Call Sallie Mae (866-801-3218) if you want to enroll in the graduated repayment period program or learn more about it.

Defer payments

Deferment is available for borrowers who meet one of the following criteria:

  • Returning to college
  • Attending graduate school
  • Starting an internship, clerkship, fellowship, or residency

Borrowers can defer their loans for 48 months in total. Interest will accrue during deferment and be added to the loan principal. This will increase the total amount of interest paid over the life of the loan and may result in higher monthly payments.

Ask Sallie Mae about financial hardship options

If you’re experiencing a financial hardship and your Sallie Mae loan becomes delinquent, you may qualify for a loan forbearance. With a loan forbearance, your payments are temporarily stopped to allow you time to recover from your financial hardship. 

You might also be able to change your payment due date. While you’ll still need to make your payment, changing your due date could make it easier to make the payment on time. Sallie Mae might also be willing to change your monthly payment amount to make it more affordable. 

To see if you qualify for any of these options, you’ll need to call Sallie Mae at 800-472-5543. The options offered by Sallie Mae will likely depend on the extent of your hardship and how easily you can afford the loan. 

Be upfront with Sallie Mae about your circumstances, and be prepared to provide the lender with any required documentation. Generally, the earlier you seek help, the more likely lenders are to work with you. If your loan is already severely delinquent, your options may be limited.

Tip

If you’re already very past due on your loan payments and your loan is in default, you can expect it to be more challenging to get assistance than if your financial hardships are just beginning. This is true for nearly any loan, not just student loans with Sallie Mae. 

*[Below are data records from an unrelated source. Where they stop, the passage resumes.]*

Calculated properties

## fluorinated α-Al2O3(0001), with 15.3 F per nm², reaction AlBr* + 2 F* → Al vacancy + AlF2Br(g) at a top Al atom (originally bonded to 3 O and 3 F), 1.37 nm² cell
ωB97M-V//r2SCAN+rVV10 results
remark: not checked against measurements
E_des(etch product): 3.55 eV

## gas-phase ion-pair production with cation rearrangement (e⁻ + RuH3 → RuH2⁺ + H⁻ + e⁻)
r2SCAN-D4//ωB97X-D3(BJ) results
remark: not checked against measurements
0 K thermochemical threshold energy: 9.63 eV

## aqueous conversion of [Ru(C6H4O2)2(H2O)2]⁻ (octahedral, doublet, ligand bound by 4 phenolic O) to [Ru(C6H4O2)2]⁻ (square planar, quartet, ligand bound by 4 phenolic O), balanced by liquid water; ligand, in any protonation state: catecholate
LC-ωPBE-D3(BJ)/SMD//B3LYP-D4 with no outer waters results
remark: not checked against measurements
ΔG°(25 °C): 18.0 kJ/mol

## full-Heusler Ni2TiIn, geometry optimized at the r²SCAN level
PBEsol + Boltzmann transport with a constant mean free path results
remark: the same calculation in r2SCAN missed its lab check; the lattice has imaginary phonons at 295 K in one or more functionals; the mean Hall coefficient's sign depends on the scattering that is assumed
295 K ordinary Hall coeff. (low field, − for electrons, + for holes): 0.048 ×10⁻¹⁰ m³/C

## a-InGaZnO4, O atom (bonded to 1 Ga and 2 Zn; 2.86 Å from the defect) at an O vacancy holding one H (charge -1; as H on metal; the missing O was bonded to 1 In, 1 Ga and 1 Zn; nearest metals Ga at 1.4 Å, In at 1.7 Å, Zn at 2.2 Å, Zn at 3.3 Å and In at 3.5 Å)
r2SCAN results
remark: such values missed their lab check; a learned potential made the glass; metals trap two of the electrons, and in HSE06 such forms are almost never as stable as charge +1
¹⁷O NMR quadrupolar coupling parameter C_Q: 5.69 MHz
electric field gradient asymmetry parameter: 0.67

## hydrogen adatom on the (0001) face of ruthenium with a pre-existing adlayer of 1.9 2,4-pentanedionate ligands per nm², 1.59 nm² cell, acac: acetylacetonate
rev-vdW-DF2 results
smallest bond length between H of the adsorbate and Ru of the surface: 1.90 angstrom

## gaseous TaF4(NHMe), name: tetrafluoro(methylamido)tantalum
ωB97M-V//ωB97X-D3(BJ) results
proportion of N 2p character in the vertically ionised molecular orbital: 69 %
proportion of H 1s character in the vertically ionised molecular orbital: 11 %
proportion of Ta 5d character in the vertically ionised molecular orbital: 9 %
proportion of F 2p character in the vertically ionised molecular orbital: 5 %
proportion of C 2p character in the vertically ionised molecular orbital: 5 %
r_rms of the orbital vacated on vertical ionisation: 1.5 angstrom

## gas-phase dissociative electron attachment e⁻ + SiMe2F2 → SiMe2F⁻ + F
r2SCAN-D4//ωB97X-D3(BJ) results
remark: not checked against measurements
0 K thermochemical threshold energy: 5.91 eV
DFT results

We ran GGA-PBEsol on alpha-magnesium and found that its density ρ is 1.792 g/cc, its mean nearest-neighbour distance is 3.159 angstrom, its cell parameter a is 3.182 angstrom, its c is 5.139 angstrom and its average nearest-neighbor distance at the 12-coordinate Mg site is 3.170 angstrom. In experiments on Mg (P63/mmc), the density is 1.74 g/cm³ (cast) and a = 3.2, c = 5.2 Å (hexagonal, 293 K).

- Sr2BiInS5 (Cmc21): r²SCAN+rVV10 bulk modulus B 50 GPa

Simulation summary

formula	symmetry	system	measured	functional	result
N-Nb2O5	C2/m	-2.4% biaxial strain in the (001) plane	unstrained Nb2O5 (phase not stated): density 4.6 g/cm³ (given as specific gravity)	HSE06	a-axis lattice constant 27.97 Å; cell parameter along the b axis 3.694 Å; c lattice constant 17.66 Å; density ρ 4.683 g cm⁻³; mean NN distance 1.833 Å; shortest O–neighbor distance in the first coordination shell 1.732 Å
CdMg7O8	P3m1	-	-	MACE-MPA-0 (machine-learned potential)	volume per atom 12.7 Å³/atom
In4GaN5	I-4	biaxially strained by -1.2% in the (001) plane	-	r²SCAN+D4	elastic strain energy 2.153 meV per atom; ⟨σ∥⟩ (tension positive) -2.006 GPa
Mn3Fe3PdNi	Cmme	-	-	PBEsol	density ρ 8.703 g cm⁻³; mean NN distance 2.466 Å; a-axis lattice constant 8.005 Å; cell parameter along the b axis 8.055 Å; c lattice constant 5.889 Å
Ti4CN	Cmmm	-	-	PBEsol	N(E) within ~0.2 eV of EF 0.569 states/eV per atom
RhPt5Ni4	P4/mmm	-	-	HSE06	magnetic moment 0.79 Bohr magnetons per atom
ZnAl3AsTe4	P1	-	-	PET-OMAD-S (machine-learned potential)	minimum optical phonon frequency ω_min at the Γ point (imaginary modes negative) 45.43 cm-1
tetradymite-type Sb2SeTe2	-	-	-	SCAN+rVV10	heat of formation -0.16 eV per atom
Calculated properties

Crystal, Symmetry, Method, Result, experiment
cubic Laves phase LaAl₂, Fd3̄m, vdW-DF3-opt2, isotropic modulus of rigidity 46.2 GPa; isotropic Young's modulus 114 GPa; polycrystalline Poisson's ratio ν 0.230; c11 143 GPa; c12 33.5 GPa; c13 33.5 GPa, C11 = 144 GPa
chalcostibite CuSbS₂, -, vdW-DF3-opt2, volume 21 A^3/atom, volume = 20.69 Å³/atom (diffraction)
orthorhombic YF₃, -, BLYP, volume 13 A^3/atom, volume = 11.95 Å³/atom (diffraction)
cubic CsPbCl3, Pm-3m, DFT-HSE06, volume 37 A^3/atom, volume = 35.22 Å³/atom (diffraction)
B2 HfRh, -, DFT-r2SCAN, volume 17 A^3/atom, volume = 16.80 Å³/atom (diffraction)
Pb4V2O4(Se2O5)(SeO3)4, Fdd2, DFT-PBEsol, volume 15 A^3/atom, "volume = 15.07 Å³/atom (296 K, diffraction)"
rock-salt NaF, Fm-3m, BLYP, formation energy from the elements -2.9 eV per atom, "formation enthalpy = -136 kcal/mol, or -2.949 eV/atom (rock-salt)"
Os₂Si₃, Pbcn, PBE0, volume 14 A^3/atom, volume = 13.74 Å³/atom (diffraction)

We ran TASK on Cu₃NCl₂I in Pm and found that its theoretical VBM–CBM gap is 0.00 eV.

Computed values

Sc3Ni4Ge4 in Immm | PBE | net magnetic moment: 0.00 μB per atom
Mn2P2S3Se3 in Cm, -1.5% biaxial strain parallel to (001) | LDA+U | net magnetic moment: 0.00 μB per atom
Ti2CrNiO6 in R3 | PBE+U | net magnetic moment: 0.20 μB per atom
Fe2SO4 in P2_1/c | PBE+U | net magnetic moment: 0.00 μB per atom
Ca2TiMnO6 in Fm-3m | PBE (remark: not the ground state) | net magnetic moment: 0.30 μB per atom
Fe7Sn4 in P-6m2 | AM05 | net magnetic moment: 1.41 μB per atom
Co3Cu3Sn2 in R-3m | PW91 | net magnetic moment: 0.42 μB per atom
MnFeCo6 in P4/mmm | PBE | net magnetic moment: 1.76 μB per atom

Calculated properties

r²SCAN run on CaPtAs in P-6m2, hexagonal finished: formation energy = -1.1 eV/atom
r2SCAN+rVV10 run on BaPaZnP3 in P21/m, monoclinic finished: formation energy = -1.1 eV/atom
r²SCAN run on RaMgPb in P4/nmm, tetragonal finished: formation energy = -0.6 eV/atom
r²SCAN run on RbK2ZnH5 in I4/mcm, tetragonal finished: formation energy = -0.3 eV/atom
r2SCAN+U run on PbNiSi2O6 in C2/c, monoclinic finished: formation energy = -2.4 eV/atom
r2SCAN+rVV10 run on cubic antiperovskite Ba3BiN finished: formation energy = -1.0 eV/atom
r²SCAN run on Pd6InAl in P4/mmm, tetragonal finished: formation energy = -0.5 eV/atom
r2SCAN+rVV10 run on K4Na2BiAs in P-6m2 finished: formation energy = -0.5 eV/atom
r²SCAN run on Er2FeGa8 in P4/mmm, tetragonal finished: formation energy = -0.4 eV/atom
r2SCAN+rVV10 run on K2CuCrS4 in Fddd, orthorhombic finished: formation energy = -1.0 eV/atom
r²SCAN run on Y2AuZn4Ga3 in P-4m2, tetragonal finished: formation energy = -0.5 eV/atom
r2SCAN+U run on CrTiF5 in C2/m, monoclinic finished: formation energy = -3.2 eV/atom
r²SCAN run on La11Ni4Ag9 in Cmmm, orthorhombic finished: formation energy = -0.3 eV/atom
r2SCAN+rVV10 run on Sr3GeS4 in Pmmm, orthorhombic finished: formation energy = -1.8 eV/atom
r²SCAN run on CrCoSi2 in P21, monoclinic finished: formation energy = -0.3 eV/atom
r²SCAN run on MnFePtGa in Imm2, orthorhombic finished: formation energy = -0.4 eV/atom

Task: estimate the r²SCAN result for Mg2Au2Ga (No. 71).
Answer: E_form -0.45 eV atom⁻¹

Task: estimate the DFT-LDA result for NiCuF6 (No. 148).
Answer: magnetization M 0.12 μB per atom

Task: estimate the HSE result for Ti2TaC (P63/mmc).
Answer: computed VBM–CBM gap 0.00 eV

Q: What does HISS give for Mn2Ni3AlS8 (No. 166)?
A: The volume per atom is 17.7 Å^3/atom.

Q: What does GGA-PBEsol give for KCaHgSb (No. 215) (with the lattice vectors of KBaHgSb)?
A: The Voigt–Reuss–Hill shear modulus is 11.38 GPa, the polycrystalline Young's modulus (Hill) is 26.51 GPa, the C11 is 34.87 GPa, the C12 is 2.38 GPa and the C44 is 8.93 GPa.

Q: What does GGA-PBEsol give for Ca2LaPt2PdSn3 (No. 38)?
A: The lowest zone-centre optic mode frequency (negative when imaginary) is 71.10 cm^-1.

Q: What does GGA-PBEsol give for RuCo6Ni (P4/mmm)?
A: The magnetization M is 1.03 μB per atom.

Q: What does rev-vdW-DF2 give for CrPTe3 (C2/m) (-1% biaxial strain in the (001) plane)?
A: The volume per atom is 26.7 Å^3/atom.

Calculated properties

Task: estimate the PET-MAD-S 1.6 (machine-learned potential) result for the neutral Cᵢ defect in SnAl₃IrY₃Ge (space group P3, trigonal) (27-atom cell, from the pure elements).
Answer: E_f 0.94 eV

Q: What does r2SCAN give for ScY₃La₁₂ (space group P4/mmm, tetragonal)?
A: The electronic DOS in a window of about ±0.4 eV centered on the Fermi energy is 1.429 states/eV per atom.

Q: What does PBEsol give for the (111) surface of Fe2Rh6B (space group Fm-3m) (4.5 Å film)?
A: The WF is 5.18 eV.

Task: estimate the PBEsol result for Y4PtIn3 (space group P4/mmm).
Answer: calculated E_gap 0.00 eV

Task: estimate the mBEEF result for the (110) surface of Sc2FePt (space group P4/mmm) (9.0 Å film) (remark: doubtful: it includes the strain energy of another functional's geometry).
Answer: surface energy γ 1.61 J m⁻²

Task: estimate the HSEsol result for Zn₂IrTa (space group I4̄m2, tetragonal).
Answer: calculated minimum direct band gap 1.221 eV

Q: What does OFR2 give for the P_Se defect (next to 1 Pb and 5 Sn) in Sn₃PbSe₄ (space group Cmmm, orthorhombic) (1 in 16) (remark: doubtful: it includes the strain energy of another functional's geometry)?
A: The substitution energy is 1.03 eV.

Q: What does OFR2 give for AgLaO (space group P4/nmm, tetragonal)?
A: The calculated HOMO-LUMO gap is 0.000 eV.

Simulation summary

β-tin [No. 141] by r²SCAN => average volume per atom 27.5 Å³/atom; vs measured: volume = 27.05 Å³/atom (diffraction)
Ga₅NP₃As [No. 44] by PET-OMat-S (machine-learned potential) => average volume per atom 19.3 Å³/atom
SrCaNiF6 [Aea2] by PBE+U => average volume per atom 14.3 Å³/atom
TiTa₅C₆ [No. 65] by MACE-MPA-0 (machine-learned potential) (remark: without LO-TO splitting) => highest optical phonon frequency at Γ 638 cm-1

1. Fr₄OCl₂ [I4/mmm, tetragonal], phosphorus-for-oxygen substitution, 1 out of 5: PBEsol (remark: doubtful: the moment doesn't fit the electron count, so bands are partly filled on this k-mesh) total spin magnetic moment of the cell 1.25 Bohr magnetons, largest atomic spin magnetic moment 0.649 Bohr magnetons
2. Al₆Cu₅Rh [Cmmm, orthorhombic]: PBEsol DOS within ~0.4 eV of EF 0.192 states/eV per atom
3. ZrHf₂S₄Se₂, 2D sheet: HSE06 (remark: doubtful) electron affinity (EA) 4.8 eV
4. AlBa₂ [P-62m, hexagonal]: LDA DOS within ~0.4 eV of EF 1.220 states/eV per atom
5. Cr₂WV [P4/mmm, tetragonal], zirconium-for-tungsten substitution, 1 out of 8: PBEsol (remark: doubtful: the average over energy may be far from the value at the Fermi level itself, and can even change the other way) DOS within ~0.4 eV of EF 0.698 states/eV per atom
6. wolframite-type magnesium tungsten oxide [P2/c, monoclinic], rhodium-for-magnesium substitution, 1 out of 4: PBE0 (remark: doubtful: the run may have ended in a false, metastable or unconverged electronic or spin state) theoretical widest band gap in the vicinity of the Fermi level 1.189 eV, theoretical HOMO-LUMO energy gap ΔEHL 0.000 eV, largest atomic spin magnetic moment 0.677 Bohr magnetons [measured: undoped MgWO4 (wolframite, monoclinic, P2/c): band gap 4.06 eV]
7. Au₂YMg₂ [I4/mmm, tetragonal], copper-for-gold substitution, 1 out of 10: MS0 (remark: doubtful: it includes the strain energy of another functional's geometry) substitutional energy 1.4 eV
8. Nb₇BaO₉ [P4/mmm, tetragonal], sodium-for-niobium substitution (site 1 of 3), 1 out of 14: HSE06 DOS within ~0.4 eV of EF 0.126 states/eV per atom
9. Sr₂KRbI₆ [R3, rhombohedral], tellurium-for-iodine substitution (site 1 of 2), 1 out of 18: MACE-MPA-0+D3(BJ) (machine-learned potential) substitutional energy 2.2 eV
10. GaNiCo₂Y₄ [Pmm2, orthorhombic]: AM05 DOS within ~0.4 eV of EF 0.919 states/eV per atom
11. Au₄CoRu₄ [I4/mmm, tetragonal]: PBEsol ΔEf 0.3 eV/atom
12. CaK₂Br₄ [C2/m, monoclinic], (100) slab, 6.1 Å thick: r²SCAN electron affinity (EA) 1.3 eV
13. MgNi4P2 [P42/mnm], Al substituting for Mg, 1 in 4: r²SCAN lattice parameter along the a axis 6.996 Å, unit-cell edge length c 3.432 Å, ⟨d⟩ from the doped site to its 14 NNs 2.812 Å, volumetric strain based on volume per atom -0.213 %
14. V₂ZrHfC₃N [P2/m, monoclinic]: HSE06 average volume per atom 10 Å³/atom
15. Ga2SSeTe [Cm], (010) surface, 5.8 Å film: HSE06 avg. NN distance rNN 2.308 Å, geometric slab thickness excluding atomic radii 6.427 Å, smallest interatomic separation 2.180 Å
16. Ta₅Si₃ (pentatantalum trisilicide) [Fmmm, orthorhombic]: HSE12s DOS within ~0.4 eV of EF 0.292 states/eV per atom
17. GaSF [P3m1, trigonal], 2D sheet, 1 monolayer: r²SCAN+D3(BJ) (remark: doubtful) IP 7.4 eV
18. Au₆Pd₂Ta [C2/m, monoclinic]: PBEsol ΔEf -0.2 eV/atom
19. ordered Sn₀.₅Si₀.₅O₂ [I4₁md, tetragonal]: PBEsol (remark: doubtful: the cell and its end members may not have kept one structure) energy of mixing ΔE_mix (reference states: SiO₂ and SnO₂, both in space group P42/mnm) 129.2 meV/atom
20. AlPt₂Mn [P4/mmm, tetragonal]: r²SCAN (remark: not the ground state) polycrystalline longitudinal sound velocity 4.710 km/s, shear sound speed (polycrystalline) 2.464 km/s, elastic Debye temperature θD 335.5 K
21. WZrN [P4/nmm, tetragonal], neutral native nitrogen interstitial, 24-atom supercell: r²SCAN DOS within ~0.4 eV of EF 0.653 states/eV per atom
22. CsCl-type CdLu [Pm-3m, cubic], (110) slab, 10.2 Å thick: r²SCAN+SOC surface energy 1.2 J/m²
23. ZnAu₄Ge [Fddd, orthorhombic], neutral germanium on the zinc site, pure-element reservoirs, 36-atom supercell: HSE06 (remark: doubtful: it includes the strain energy of another functional's geometry) formation energy E_f 0.7 eV
24. Fe4Co2Pt5Ni5 [Amm2], Ga substituting for Pt (next to 2 Co, 4 Fe, 2 Ni and 4 Pt), 1 in 10: PBEsol substitutional energy -0.6 eV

Calculated properties

Calculations on 1T-HfSe₂ (P3̄m1) ((0001)-plane biaxial strain: -3.6%) with HSE06+D3(BJ) yield a computed bandgap of 0.52 eV. In experiments on unstrained HfSe2 (P-3m1), the band gap is 1.24 eV (300 K, transmittance and thermoreflectance).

Is Sallie Mae student loan forgiveness an option?

The government offers student loan forgiveness on some federal student loans. These types of loan forgiveness programs are generally not offered by private lenders. Sallie Mae does not offer any loan forgiveness programs. 

If you’re having trouble repaying your loans because of an undue hardship and file for bankruptcy, your Sallie Mae loans might be discharged, meaning you won’t need to repay them. However, even in the case of bankruptcy, you’ll most likely be required to repay your student loans. 

For these reasons, most people won’t be able to get their Sallie Mae loan forgiven and will need to fully repay it. If you’re having trouble paying your loan, you’ll need to figure out another option, such as refinancing it or asking Sallie Mae about a temporary loan forbearance.

What to consider before you refinance Sallie Mae loans 

Before deciding to refinance your Sallie Mae loans, it’s essential to consider how it will affect your credit scores, ensure it aligns with your financial goals, and carefully review the terms and conditions of the new loan.  

Some of the factors to consider before you refinance your Sallie Mae loans are:

  • Credit score impact: If you refinance your student loans, your credit score might temporarily lower. These types of credit score decreases are generally short-lived. However, if you’re about to shop for a new loan—like a mortgage—it may be best not to refinance until your new loan goes through. 
  • Financial goal alignment: You should also consider if the refinancing aligns with your financial goals. While you might benefit from a reduced interest rate and lower monthly payments, it could also extend the loan term, increasing your total loan costs. 
  • New loan terms and conditions: Once you’ve decided to refinance your loan, carefully review the terms and conditions of the new loan. Ensure you understand if you’ll be charged any fees for the refinance and any potential costs (e.g., prepayment penalties).

Additionally, evaluate whether any immediate gains outweigh any long-term setbacks. For instance, your monthly payment might be reduced over a longer term, but you’ll make the payments for a more extended period. Genuinely evaluate if you’re okay with this.

By carefully weighing the benefits and drawbacks of refinancing your Sallie Mae loans, you’ll be setting yourself up to make the best possible decision for your circumstances.